"Talita Pruett, a California mom of three children ages 14, 13, and 5, is doing everything she can to be a present, involved parent. But one issue weighs on her more than anything else: guilt over media use. She has tried it all: screen-time limits, content filters, charging phones in her bedroom at night, and regular conversations about healthy media habits. Still, she says, guilt lingers, both about her children's media use and her own."
"At first, the family had a strict rule: no phones until age 16. But when Talita's oldest started high school, the rule proved impossible to maintain-all of her daughter's peers had smartphones, so she reluctantly agreed to let her have one as well. Within weeks, she noticed her daughter's grades slipping and wondered if she had made a mistake. With her middle child, Talita questions whether she has been too strict about screentime rules, even though he already shows some warning signs of media struggles."

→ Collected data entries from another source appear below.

Computed values

C12H14Cl4N4O2Pt (space group P-1) by r2SCAN+rVV10 -> formation enthalpy -0.33 eV/atom
CdPd2Dy2 (space group P4/mbm) by r2SCAN -> formation enthalpy -0.85 eV/atom
Au6SrBa12 (space group Im-3) by r2SCAN -> formation enthalpy -0.51 eV/atom
AgMg2BaSi (space group I4mm) by r2SCAN -> formation enthalpy -0.32 eV/atom
Zn3FeTi8 (space group P4/mmm) by r2SCAN -> formation enthalpy -0.16 eV/atom
CuAg3Na3F8 (space group C2/m) by r2SCAN+U -> formation enthalpy -2.02 eV/atom
DyGdLi2F8 (space group I-4) by r2SCAN -> formation enthalpy -4.04 eV/atom
ZrTiSn (space group P-62m) by r2SCAN -> formation enthalpy -0.50 eV/atom
InYLa2C (space group P4/mmm) by r2SCAN -> formation enthalpy -0.50 eV/atom
Sn4Cu2Ba3 (space group C2/m) by r2SCAN -> formation enthalpy -0.57 eV/atom
La2S3 (space group I-42d) by r2SCAN+rVV10 -> formation enthalpy -2.52 eV/atom; vs experiment: La2S3 (phase not stated): formation enthalpy = -289 kcal/mol, or -2.51 eV/atom (298 K)
W3Ta (space group Cmmm) by r2SCAN -> formation enthalpy -0.06 eV/atom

Simulation summary

* cubic In2O3, vanadium-on-In substitution, lowest-energy configuration for each charge state: DD-r²SCAN (remark: the supercell may bias an open shell's anisotropy; not checked against measurements) minimum dE_f/dε over defect orientations for biaxial tensile strain in the (001) plane, charge state 0 72 meV/%, largest (most positive or least negative) strain derivative of the formation energy among defect orientations, (001) biaxial tension, q = 0 77 meV/%, rate of change of the formation energy with uniaxial-stress tensile strain along [110], q = 0, lowest value over orientations 25 meV/%, dE_f/dε for uniaxial stress ∥ [110] (ε > 0 in tension, q = 0, max. over orientations) 26 meV/%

hybrid DFT (HSE06) predicts that CaMgCu₂As₂ (No. 164) has a computed E_gap of 0.4 eV.
DFT (r2SCAN) predicts that Ga₂SbP₂As (No. 25) has an electronic density of states near the Fermi level (within about 0.4 eV) of 0.378 states/eV per atom.
DFT (r2SCAN) predicts that Fe₃Si₂ (No. 166) (ε_biax = -2.25% in the (0001) plane) has a net magnetic moment μ of 1.2 μB per atom.
HSE06+D3(BJ) predicts that Hf2SnSSe5 (Cm) has a computed E_gap of 0.7 eV.
DFT (PBEsol) gives CsUO₃Br (No. 11) (remark: without LO-TO splitting) a highest-frequency Γ mode without LO–TO splitting of 818 cm⁻¹.
WC predicts that Co2NiAl4 (R-3m) (remark: doubtful: it includes the strain energy of another functional's geometry) has an E_form of -0.5 eV/atom.
GLLB-SC gives C₂CdN₂ (No. 136) a CBM effective mass of 1.03 m0.
revTPSS gives CdGeN₂ (No. 166) an average volume per atom of 16 Å³ per atom.
DFT (r2SCAN) predicts that In₆WO₁₂ (No. 148) (uniaxially strained by +3.6% along [0001]) has a CBM effective mass of 0.26 m0.
AM05 gives FePt₅ (No. 123) (magnetic ordering: 120° spiral) a computed E_gap of 0.0 eV.
optB88-vdW predicts that In5SbS9 (P31m) (remark: doubtful: it includes the strain energy of another functional's geometry) has an E_form of -0.6 eV/atom.
SevenNet-0 (machine-learned potential) gives LaYNi4Ga2 (P-6m2) (+3.6% biaxial strain in the (0001) plane, other dimensions held) a strain energy of 26.30 meV per atom and an average in-plane stress (σxx + σyy)/2 (tensile > 0) of 6.340 GPa.
B3PW91 gives UO2Br (Cmcm) (+1.6% uniaxial strain along [100]) (remark: doubtful) a computed E_gap of 2.6 eV.
DFT-LDA gives PtPdSe₃S (No. 8) (remark: doubtful: the cells may differ in a second way, such as a distortion that only some of them made, so their differences needn't come from the stated change) a computed E_gap of 0.0 eV.
DFT (PBEsol) predicts that CsNbS₂ (No. 187) has a wavenumber of the lowest-lying optical phonon at the Brillouin zone centre (negative if imaginary) of 73.80 cm⁻¹.
DFT (r2SCAN) predicts that scheelite-type BaMoO4 (I41/a) (+3% uniaxial strain along [100], other dimensions held) has a computed Eg (direct) of 4.413 eV. As measured, unstrained BaMoO4 (scheelite, I41/a) has an optical gap of 4.3 eV (powder, solid-state synthesis at 900 C, crystallite size 154 nm, UV-Vis absorption).
PET-OMat-S (machine-learned potential) predicts that FeCu4CoAl6 (Amm2) (remark: without LO-TO splitting) has a highest-frequency Γ mode without LO–TO splitting of 356 cm⁻¹.
hybrid DFT (HSE06) gives CrPt₁₂Zn₃ (No. 123) an electronic density of states near the Fermi level (within about 0.4 eV) of 0.574 states/eV per atom, a spin polarisation in the vicinity of the Fermi level of 3.62 % and a highest spin magnetic moment among all atomic sites of 3.036 μ_B.
hybrid DFT (HSE06) predicts that ZnAl₂GeN₄ (No. 121) has an average volume per atom of 11 Å³ per atom.
DFT (r2SCAN) predicts that KAlSeTe (P21) has a density ρ of 3.508 g/cm³, a mean nearest-neighbour (NN) spacing of 2.669 Å, a length of lattice vector a of 7.461 Å, a unit-cell parameter b of 7.379 Å, a cell parameter along the c axis of 9.392 Å and a β (conventional cell) of 93.33 degrees.
vdW-DF3-opt2 gives Rb₂NbBr₂I₄ (No. 139) an E_form of -1.4 eV/atom.
DFT-LDA gives C₄H₇BrINS₂ (No. 9) (pressurized to 6 GPa) a computed Eg (direct) of 2.233 eV.
DFT (PBEsol) predicts that Ti₇Ge₄ (No. 166) has an E_form of -0.6 eV/atom.
PET-OMat-S (machine-learned potential) gives BiTe (No. 225) (ε_biax = +1.5% in the (001) plane) a strain energy of 3.505 meV per atom and an average in-plane stress (σxx + σyy)/2 (tensile > 0) of 0.952 GPa.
Simulation summary

Formula & Space group & Case & Method & Remark & Result \\
\hline
NaHgPbSb & F$\bar{4}$3m, #216 & - & vdW-DF3-opt2 & - & polycrystalline longitudinal sound velocity 2.443 km s⁻¹; aggregate shear-wave velocity V$_{S}$ 1.100 km s⁻¹; elastic Debye temperature θ$_{D}$ 121.5 K \\
ZnMg$_{4}$S$_{2}$Se$_{3}$ & I$\bar{4}$m2, #119 & - & HSE & - & theoretical band gap 3.6 eV \\
ordered AlSb$_{0.5}$P$_{0.5}$ & I$\bar{4}$2d, #122 & at 1 GPa & r²SCAN & - & strong optical absorption onset E$_{onset}$ at 10 μm⁻¹ 2.672 eV; reflectance R at λ = 589 nm 30.43 %; index of refraction at 589 nm 3.450; extinction coefficient κ (λ = 589 nm) 0.185; index of refraction at 193 nm 1.300; extinction coefficient κ (λ = 193 nm) 2.540 \\
NbRu$_{3}$ & I4/mmm, #139 & -2.4% axial strain in the [001] direction & r2SCAN+rVV10 & - & volume 14 Å3/atom \\
LaMn2 & Fd-3m & - & SevenNet-l3i5 (machine-learned potential) & not the ground state; without LO-TO splitting & highest optical phonon frequency at Γ 155 cm⁻¹ \\
LuNiC$_{2}$ & P4/nmm, #129 & - & PBEsol+DMFT & - & largest persistent d-electron local moment in the paramagnet 0.060 Bohr magnetons; largest instantaneous d-shell magnetic moment 1.041 Bohr magnetons; m*/m$_{band}$ 1.172 \\
MnGa$_{4}$ & Im$\bar{3}$m, #229 & - & r²SCAN & - & volume 17 Å3/atom \\
TaW$_{8}$ & I4/mmm, #139 & - & r²SCAN & - & density 18.85 g/cm³; mean distance to the closest neighbouring atom 2.740 Å; a-axis length 9.559 Å; length of lattice vector c 3.185 Å; mean distance d$_{avg}$ of the 8 nearest atoms from the Ta site 2.780 Å \\
Y2ScTiO6 & R-3 & - & GW (G₀W₀@HSE06) & - & median ħω of optical transitions 10.43 eV \\
GeC & P3m1 & at 4 GPa & HSE & - & a-axis length 3.202 Å; length of lattice vector c 36.67 Å; density 6.045 g/cm³; mean distance to the closest neighbouring atom 1.961 Å; minimum distance from Ge to its nearest neighbors 1.960 Å; largest Ge–ligand distance in the first coordination shell 1.970 Å \\
Gd$_{3}$In$_{3}$Si & Imm2, #44 & - & r2SCAN+SOC & - & mean density of states in a window of roughly ±0.2 eV centred on E$_{F}$ 0.452 states/eV per atom; maximum local spin moment 6.993 Bohr magnetons; maximum magnitude of the site-projected orbital moment 0.029 Bohr magnetons \\
Pb$_{5}$MgSe$_{3}$Te$_{3}$ & P3m1, #156 & - & GFN1-xTB (tight binding) & without LO-TO splitting & highest optical phonon frequency at Γ 198 cm⁻¹ \\
KNaMgCdBi$_{2}$ & Pmm2, #25 & - & SCAN+rVV10 & - & theoretical band gap 0.0 eV \\
Hg$_{2}$Ga$_{3}$AlIn$_{2}$ & Immm, #71 & - & GGA-PBEsol & - & volume 21 Å3/atom \\
CrMnAl$_{2}$ & P4/mmm, #123 & - & HSEsol & doubtful & bulk modulus B$_{0}$ 76 GPa \\
CsReF$_{6}$ & R$\bar{3}$, #148 & - & GGA-PBEsol & - & formation enthalpy -2.4 eV atom⁻¹ \\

Many parents experience persistent guilt about their children's media use even when they set clear limits and remain involved. Parents try screen-time limits, content filters, charging devices outside bedrooms, and regular conversations about healthy habits, yet guilt persists. Tech designs that hook kids and make devices hard to resist amplify parental frustration. Parental controls are often confusing, ineffective, and poorly matched to real family needs. The widespread nature of parental guilt indicates a systemic problem that requires changes in industry practices and design, not only individual parental behavior or self-blame.